Since Hevria Writer Emily Zimmer moved to Washington Heights just about a year and half ago, she felt a great desire to find a creative Jewish community. She met many folks who identify as writers, musicians, actors, artists, journalists, and poets. As a writer and a musician, she was looking for places for creative folk to gather and share their art. She was also looking for a safe space where she could feel like her full, creative self, judgement free. She began to recognize this need amongst those in her community as well. After attending a number of Hevria events in Crown Heights, she knew she needed to take the initiative and bring Hevria Uptown.

Emily began with something we like to call the “Shabbat-Friendly Open Mic.” This, like many other great creative events, started off as a feeling. Shabbat seemed like the perfect time to gather the people of the Heights together to share their writing – uninterrupted by devices at that. Emily made a Facebook event and invited anyone who she thought would have something to share. Emily and her friend Elana had the event on a Saturday evening in Elana’s apartment this past summer and were floored to have counted about fifty guests by the end of the night – about half of which shared an original piece of writing. Folks were able to open up and share from their hearts the writing that they usually keep to themselves – the stories they’d been holding in their hearts, and the Niggunim they’d kept between them and their pianos. Two of these events have been run so far and a third one is in the works.

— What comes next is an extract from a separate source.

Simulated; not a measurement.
{"material": "Pd in Ti", "family": "solutes and basal stacking faults in ruthenium and titanium", "design": {"metal": "Ti", "solute": "Pd"}, "subject": "A solute's effect on the basal stacking fault I₂ of an hcp metal", "method": "The DFT code: r²SCAN with PAW at 420 eV and Gaussian smearing of 0.2 eV, extrapolated to none. Periodic stacks of six basal layers of four atoms, with and without the intrinsic fault I₂, have their atoms relaxed in a fixed cell, on a mesh of 17×17×6 k-points in Ru and 15×15×6 in Ti. A solute's volume comes from the stress in a crystal of 96 atoms, which the learned potential PET-OMat (for Ru) or PET-MAD (for Ti) relaxes first. V, Cr, Mn, Fe and Co are given a starting spin. If that potential finds that a rattle lowers any stack with the solute, all four start from its rattled minima, on a coarser mesh.", "check_against_measurements": {"summary": "No measured slope was found for any hcp metal, so the checks are on others. Five solutes' slopes in Cu and Ag were off by 60% of their size, and the ratio between two pure fcc metals' faults by about 30%. A sixth slope, of Mg in Al (Kritzinger 1967), whose measured change is within its own error, was missed by 36 mJ/m² for each at.%. The one hcp metal with a measured fault, Co, came out with the wrong sign (−75 mJ/m², against 27, Korner 1983), and so isn't offered.", "properties": {"slope of the stacking-fault energy": {"bar": "unchecked", "least_change_taken_as_resolved": "20 mJ/m² per at.%"}}}, "limits": "All is at 0 K. The solute takes the place of a metal atom and lies at random, so it doesn't gather at the fault, and whether it would dissolve or precipitate isn't tested. Each solute has six images of itself two bond lengths away in its layer, with their spins parallel, and the slope is that between 0 and 4.2 at.%. A solute with spin starts from one state in each cell, and no lower one is sought.", "values": [{"property": "volume that one dissolved atom adds", "value": -4.194, "unit": "Å³"}, {"property": "stacking-fault energy of the pure metal", "value": 349.498, "unit": "mJ/m²"}, {"property": "slope of the stacking-fault energy", "value": -12.645, "unit": "mJ/m² per at.%"}], "report": "Ti is hcp here, with a = 2.935 Å, c = 4.637 Å and a bulk modulus of 118 GPa.\nIn the grain, Pd (in place of one Ti, 12 neighbours at 2.85–2.93 Å and the next at 4.15) changes the volume by -4.19 Å³, or -24% of one Ti atom's. The learned potential PET-MAD relaxed that cell, and r²SCAN relaxed it further.\nAt 0 K, the intrinsic stacking fault of pure Ti costs 349.5 mJ/m². With Pd as a quarter of the first, second or third layer from the fault, it costs 297.7, 257.0 or 335.8. Their mean, 296.8, stands for a random solution of 4.2 at.%, at that solution's own volume, so each at.% changes the fault's energy by -12.64 mJ/m².", "cells": [{"cell": "clean grain", "k_mesh": [5, 5, 4], "energy_eV": -240419.26746947475, "stress_GPa": [[-0.0823, -0.0, 0.0], [-0.0, -0.0823, 0.0], [0.0, 0.0, -0.0944]], "total_site_moment_bohr_magnetons": 0.0, "start_made_by": "the ideal lattice", "start_angstrom": {"symbols": ["Ti", "Ti", "Ti", "Ti", "Ti", "Ti", "Ti", "Ti", "Ti", "Ti", "Ti", "Ti", "Ti", "Ti", "Ti", "Ti", "Ti", "Ti", "Ti", "Ti", "Ti", "Ti", "Ti", "Ti", "Ti", "Ti", "Ti", "Ti", "Ti", "Ti", "Ti", "Ti", "Ti", "Ti", "Ti", "Ti", "Ti", "Ti", "Ti", "Ti", "Ti", "Ti", "Ti", "Ti", "Ti", "Ti", "Ti", "Ti", "Ti", "Ti", "Ti", "Ti", "Ti", "Ti", "Ti", "Ti", "Ti", "Ti", "Ti", "Ti", "Ti", "Ti", "Ti", "Ti", "Ti", "Ti", "Ti", "Ti", "Ti", "Ti", "Ti", "Ti", "Ti", "Ti", "Ti", "Ti", "Ti", "Ti", "Ti", "Ti", "Ti", "Ti", "Ti", "Ti", "Ti", "Ti", "Ti", "Ti", "Ti", "Ti", "Ti", "Ti", "Ti", "Ti", "Ti", "Ti"], "cell": [[11.7404, 0.0, 0.0], [-5.8702, 10.167485, 0.0], [0.0, 0.0, 13.9107]], "positions": [[0.0, 0.0, 0.0], [0.0, 1.694581, 2.31845], [0.0, 0.0, 4.6369], [0.0, 1.694581, 6.95535], [0.0, 0.0, 9.2738], [0.0, 1.694581, 11.59225], [-1.46755, 2.541871, 0.0], [-1.46755, 4.236452, 2.31845], [-1.46755, 2.541871, 4.6369], [-1.46755, 4.236452, 6.95535], [-1.46755, 2.541871, 9.2738], [-1.46755, 4.236452, 11.59225], [-2.9351, 5.083742, 0.0], [-2.9351, 6.778323, 2.31845], [-2.9351, 5.083742, 4.6369], [-2.9351, 6.778323, 6.95535], [-2.9351, 5.083742, 9.2738], [-2.9351, 6.778323, 11.59225], [-4.40265, 7.625613, 0.0], [-4.40265, 9.320194, 2.31845], [-4.40265, 7.625613, 4.6369], [-4.40265, 9.320194, 6.95535], [-4.40265, 7.625613, 9.2738], [-4.40265, 9.320194, 11.59225], [2.9351, 0.0, 0.0], [2.9351, 1.694581, 2.31845], [2.9351, 0.0, 4.6369], [2.9351, 1.694581, 6.95535], [2.9351, 0.0, 9.2738], [2.9351, 1.694581, 11.59225], [1.46755, 2.541871, 0.0], [1.46755, 4.236452, 2.31845], [1.46755, 2.541871, 4.6369], [1.46755, 4.236452, 6.95535], [1.46755, 2.541871, 9.2738], [1.46755, 4.236452, 11.59225], [0.0, 5.083742, 0.0], [0.0, 6.778323, 2.31845], [0.0, 5.083742, 4.6369], [0.0, 6.778323, 6.95535], [0.0, 5.083742, 9.2738], [0.0, 6.778323, 11.59225], [-1.46755, 7.625613, 0.0], [-1.46755, 9.320194, 2.31845], [-1.46755, 7.625613, 4.6369], [-1.46755, 9.320194, 6.95535], [-1.46755, 7.625613, 9.2738], [-1.46755, 9.320194, 11.59225], [5.8702, 0.0, 0.0], [5.8702, 1.694581, 2.31845], [5.8702, 0.0, 4.6369], [5.8702, 1.694581, 6.95535], [5.8702, 0.0, 9.2738], [5.8702, 1.694581, 11.59225], [4.40265, 2.541871, 0.0], [4.40265, 4.236452, 2.31845], [4.40265, 2.541871, 4.6369], [4.40265, 4.236452, 6.95535], [4.40265, 2.541871, 9.2738], [4.40265, 4.236452, 11.59225], [2.9351, 5.083742, 0.0], [2.9351, 6.778323, 2.31845], [2.9351, 5.083742, 4.6369], [2.9351, 6.778323, 6.95535], [2.9351, 5.083742, 9.2738], [2.9351, 6.778323, 11.59225], [1.46755, 7.625613, 0.0], [1.46755, 9.320194, 2.31845], [1.46755, 7.625613, 4.6369], [1.46755, 9.320194, 6.95535], [1.46755, 7.625613, 9.2738], [1.46755, 9.320194, 11.59225], [8.8053, 0.0, 0.0], [8.8053, 1.694581, 2.31845], [8.8053, 0.0, 4.6369], [8.8053, 1.694581, 6.95535], [8.8053, 0.0, 9.2738], [8.8053, 1.694581, 11.59225], [7.33775, 2.541871, 0.0], [7.33775, 4.236452, 2.31845], [7.33775, 2.541871, 4.6369], [7.33775, 4.236452, 6.95535], [7.33775, 2.541871, 9.2738], [7.33775, 4.236452, 11.59225], [5.8702, 5.083742, 0.0], [5.8702, 6.778323, 2.31845], [5.8702, 5.083742, 4.6369], [5.8702, 6.778323, 6.95535], [5.8702, 5.083742, 9.2738], [5.8702, 6.778323, 11.59225], [4.40265, 7.625613, 0.0], [4.40265, 9.320194, 2.31845], [4.40265, 7.625613, 4.6369], [4.40265, 9.320194, 6.95535], [4.40265, 7.625613, 9.2738], [4.40265, 9.320194, 11.59225]]}, "relaxed_by_dft_angstrom": {"symbols": ["Ti", "Ti", "Ti", "Ti", "Ti", "Ti", "Ti", "Ti", "Ti", "Ti", "Ti", "Ti", "Ti", "Ti", "Ti", "Ti", "Ti", "Ti", "Ti", "Ti", "Ti", "Ti", "Ti", "Ti", "Ti", "Ti", "Ti", "Ti", "Ti", "Ti", "Ti", "Ti", "Ti", "Ti", "Ti", "Ti", "Ti", "Ti", "Ti", "Ti", "Ti", "Ti", "Ti", "Ti", "Ti", "Ti", "Ti", "Ti", "Ti", "Ti", "Ti", "Ti", "Ti", "Ti", "Ti", "Ti", "Ti", "Ti", "Ti", "Ti", "Ti", "Ti", "Ti", "Ti", "Ti", "Ti", "Ti", "Ti", "Ti", "Ti", "Ti", "Ti", "Ti", "Ti", "Ti", "Ti", "Ti", "Ti", "Ti", "Ti", "Ti", "Ti", "Ti", "Ti", "Ti", "Ti", "Ti", "Ti", "Ti", "Ti", "Ti", "Ti", "Ti", "Ti", "Ti", "Ti"], "cell": [[11.7404, 0.0, 0.0], [-5.8702, 10.167485, 0.0], [0.0, 0.0, 13.9107]], "positions": [[-0.0, -0.0, -0.0], [0.0, 1.694581, 2.31845], [-0.0, -0.0, 4.6369], [0.0, 1.694581, 6.95535], [-0.0, -0.0, 9.2738], [0.0, 1.694581, 11.59225], [-1.46755, 2.541871, -0.0], [-1.46755, 4.236452, 2.31845], [-1.46755, 2.541871, 4.6369], [-1.46755, 4.236452, 6.95535], [-1.46755, 2.541871, 9.2738], [-1.46755, 4.236452, 11.59225], [-2.9351, 5.083742, -0.0], [-2.9351, 6.778323, 2.31845], [-2.9351, 5.083742, 4.6369], [-2.9351, 6.778323, 6.95535], [-2.9351, 5.083742, 9.2738], [-2.9351, 6.778323, 11.59225], [-4.40265, 7.625613, -0.0], [-4.40265, 9.320194, 2.31845], [-4.40265, 7.625613, 4.6369], [-4.40265, 9.320194, 6.95535], [-4.40265, 7.625613, 9.2738], [-4.40265, 9.320194, 11.59225], [2.9351, -0.0, -0.0], [2.9351, 1.694581, 2.31845], [2.9351, -0.0, 4.6369], [2.9351, 1.694581, 6.95535], [2.9351, -0.0, 9.2738], [2.9351, 1.694581, 11.59225], [1.46755, 2.541871, -0.0], [1.46755, 4.236452, 2.31845], [1.46755, 2.541871, 4.6369], [1.46755, 4.236452, 6.95535], [1.46755, 2.541871, 9.2738], [1.46755, 4.236452, 11.59225], [-0.0, 5.083742, -0.0], [-0.0, 6.778323, 2.31845], [-0.0, 5.083742, 4.6369], [-0.0, 6.778323, 6.95535], [-0.0, 5.083742, 9.2738], [-0.0, 6.778323, 11.59225], [-1.46755, 7.625613, -0.0], [-1.46755, 9.320194, 2.31845], [-1.46755, 7.625613, 4.6369], [-1.46755, 9.320194, 6.95535], [-1.46755, 7.625613, 9.2738], [-1.46755, 9.320194, 11.59225], [5.8702, -0.0, -0.0], [5.8702, 1.694581, 2.31845], [5.8702, -0.0, 4.6369], [5.8702, 1.694581, 6.95535], [5.8702, -0.0,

The second creative event Emily hosted in the Heights is a Hevria classic – the Creative Farbrangen. This is a place where folks share their spiritual and creative selves in a vulnerable way through our art via a raucous farbrengen. We made this event invite-only to preserve the safe-space aspect of it. Emily opened up her apartment for this event in the spirit of creating an Uptown Hevria House — a home for creative Jews. By making homey spaces for the artists who attend these events, they’re providing support for artists to share their hearts and their work. With fifteen or so folks gathered around the table, we ate, drank, and took turns sharing the writing we had worked on including poetry, prose, fiction, and music. The results were invaluable and the second farbrangen is currently in the works.

It has become clear that Washington Heights can truly be a home for creative Jews. By creating spaces for creative Jewish folk to thrive and share their full selves, we help them to actualize and gain the confidence to grow as creatives and as individuals. Art connects us to each other and by sharing it with one another we’re doing more than just creating, we are building.